At the other end of the spectrum, you have the NHL who refuses to even acknowledge the science behind concussions and its long term effects. And several people, including players’ agent Allan Walsh, have been driving the bus hard against the league and its Commissioner Gary Bettman, and for quite some time.

Refereeing and Player Safety

In its wisdom, the NHL thought that bringing two referees on the ice was a good idea. As if expansion wasn’t enough by graduating referees that were previously not competent enough to work in the NHL, the league decided that doubling the number of men with red armbands would solve the few “missed calls” on the ice.

Instead, they have taken room away on an ice surface already getting too small due to the sheer size of players. Instead, they added one more judgement (an often incompetent one) to the mix, creating more inconsistency. It’s a flop. The refereeing was 100% better back when one man took all the decisions, as it was more consistent within the same game. Did they miss calls? Yes. But they miss as many today while creating more inconsistency.

Then, you have the so-called “Player Safety”, directed by former enforcer George Parros. What a mess this department has been. They do whatever they want in there, depending on the players or teams involved.

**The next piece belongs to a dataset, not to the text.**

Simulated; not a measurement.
{"formula": "Tl2SiSe3", "space_group": "P-1", "property": "electronic permittivity and Born charges", "method": {"name": "HSE06 perturbation theory, with the ions held, on the structure from r²SCAN+rVV10", "program": "dft", "known_error": "In our tests of HSE06 on 19 crystals without moments, the electronic permittivity was typically 2% from the measured one, and at worst 35% too low."}, "notes": ["The indices and the reflectance, at normal incidence, hold well below the gap and above the vibrations, and the polarisability is by Clausius and Mossotti's relation. A single permittivity is a mean over directions, and the single index and the reflectance follow from the mean electronic permittivity. The principal indices are listed lowest first, and the birefringence is their spread.", "Tensors have x along a and y in the plane of a and b, and a Born tensor is that of the atom at its site's listed position, with a row for each direction of the field. An element's sites are numbered in the structure's order.", "The structure's stability wasn't tested in HSE06.", "The values leave out spin–orbit coupling.", "The remaining notes are on the crystal's structure and ground state.", "The gap in r²SCAN+rVV10 is typically 20 to 30% too narrow, by our tests."], "structure": {"cell": {"a": 6.802, "b": 6.878, "c": 8.693, "alpha": 111.47, "beta": 91.04, "gamma": 112.92}, "sites": [["Tl", "2i", 0.0598, 0.3888, 0.1686], ["Tl", "2i", 0.3216, 0.2461, 0.6048], ["Si", "2i", 0.4537, 0.0681, 0.1814], ["Se", "2i", 0.1145, 0.984, 0.2299], ["Se", "2i", 0.2849, 0.7407, 0.59], ["Se", "2i", 0.4733, 0.7358, 0.9947]], "relaxed_in": "r²SCAN+rVV10", "starting_structure": "a calculated one from the Materials Project"}, "values": {"electronic_permittivity": 7.28, "refractive_index": 2.7, "principal_refractive_indices": [2.592, 2.627, 2.868], "birefringence": 0.276, "reflectance_below_the_gap": 0.211, "electronic_polarisability_Å3_per_formula_unit": 27.7, "electronic_permittivity_tensor": [[6.89, 0.06, -0.46], [0.06, 6.9, -0.08], [-0.46, -0.08, 8.06]], "born_charges_e": [{"site": "Tl1", "mean": 2.07, "tensor": [[1.94, -0.15, -0.05], [-0.09, 2.04, -0.09], [-0.05, -0.06, 2.24]]}, {"site": "Tl2", "mean": 2.04, "tensor": [[1.72, -0.14, -0.38], [-0.14, 2.0, -0.18], [-0.44, -0.23, 2.38]]}, {"site": "Si", "mean": 2.39, "tensor": [[2.6, 0.59, -0.27], [0.36, 1.27, -0.05], [-0.36, 0.04, 3.3]]}, {"site": "Se1", "mean": -2.38, "tensor": [[-2.48, -0.06, -0.09], [-0.08, -1.77, -0.18], [0.35, -0.07, -2.88]]}, {"site": "Se2", "mean": -2.38, "tensor": [[-2.37, -0.14, 0.22], [-0.14, -2.12, 0.24], [-0.05, 0.12, -2.66]]}, {"site": "Se3", "mean": -1.74, "tensor": [[-1.4, -0.1, 0.57], [0.09, -1.43, 0.25], [0.56, 0.2, -2.38]]}]}, "ground_state": {"method": "r²SCAN+rVV10", "program": "dft", "energy_above_hull_meV_per_atom": 0, "magnetic_order": "none"}, "run_times": {"this_property": ["HSE06 single point (12 atoms, 18 k-points): 20 s on 16 vCPUs (AMD EPYC).", "HSE06 DFPT permittivity and Born charges with their ground state (12 atoms, 18 k-points, further k-points of its own for the field's response): 5.1 min on 32 vCPUs (AMD EPYC).", "Together these used 2.8 vCPU-hours."]}}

Instead of penalizing the action, they choose to punish the result of the play. It’s as silly as the bleeding rule on a high stick. You can cause a hairline fracture to someone’s jaw with the flat blade of the stick and it’s a two minutes penalty. But if you barely touch someone’s face with the tip of your stick, drawing blood (the face is one of the bloodiest parts of the body), it’s four minutes. The Player Safety department acts in a similar fashion.

There simply is no consistency and it starts at the very top. Too often, it seems like they’re looking for ways to protect the aggressor instead of the victims of infractions or cheap shots. They break down, frame by frame, if a player touched another part of the body other than the head, to justify not being too severe. You don’t see that in the NFL. You made contact to the head, you are punished. Period.

Equipment

Instead of resolving head trauma issues, the NHL (and NHLPA) are hiding behind the umbrella of “player safety”, or “protection” when allowing equipment that is more suited as weapons than actual protection. Oh it does protect… the aggressor instead of the victims of hits.

Whether you like him or not, Don Cherry did this segment 23 years ago. That’s right, back in 1999, Grapes was talking about the players’ equipment and how it had progressed and becoming a weapon utilized against their peers.

Those old shoulder pads never stopped players like Bob Gainey from giving bone-crushing bodychecks. Sometimes, the aggressor got hurt playing that way. But they knew it was coming and mostly, there was a level of respect we don’t see as much today. Players feel invincible in those armours and the victims are the ones most at risk.

Viewership

And that’s why, folks, the NHL is losing ground amongst North America’s major sports. In spite of a steady growth in revenue (mostly due to expansion) and expanding to 32 markets, the NHL has been surpassed in the US by… soccer! Yet look where the league with the most integrity sits, the NFL!

Source: playersbio.com

No, it’s not because of fighting as some want to make you believe. If anything, the league has tied the players’ hands behind their back, talking away their ability to keep each other accountable, when they amended the instigator rule to what it is, bringing down the number of fights. The real culprit is the league’s inconsistency and below par administration of rules on the ice that’s turning even hardcore fans into fair-weather fans, or bandwagon jumpers.

Revenue is the biggest copout for short term gain, the biggest smoke screen behind which both the NHL and NHLPA are hiding at the expense of the sport itself and mostly, of the fans paying big money to watch them wreck something once great.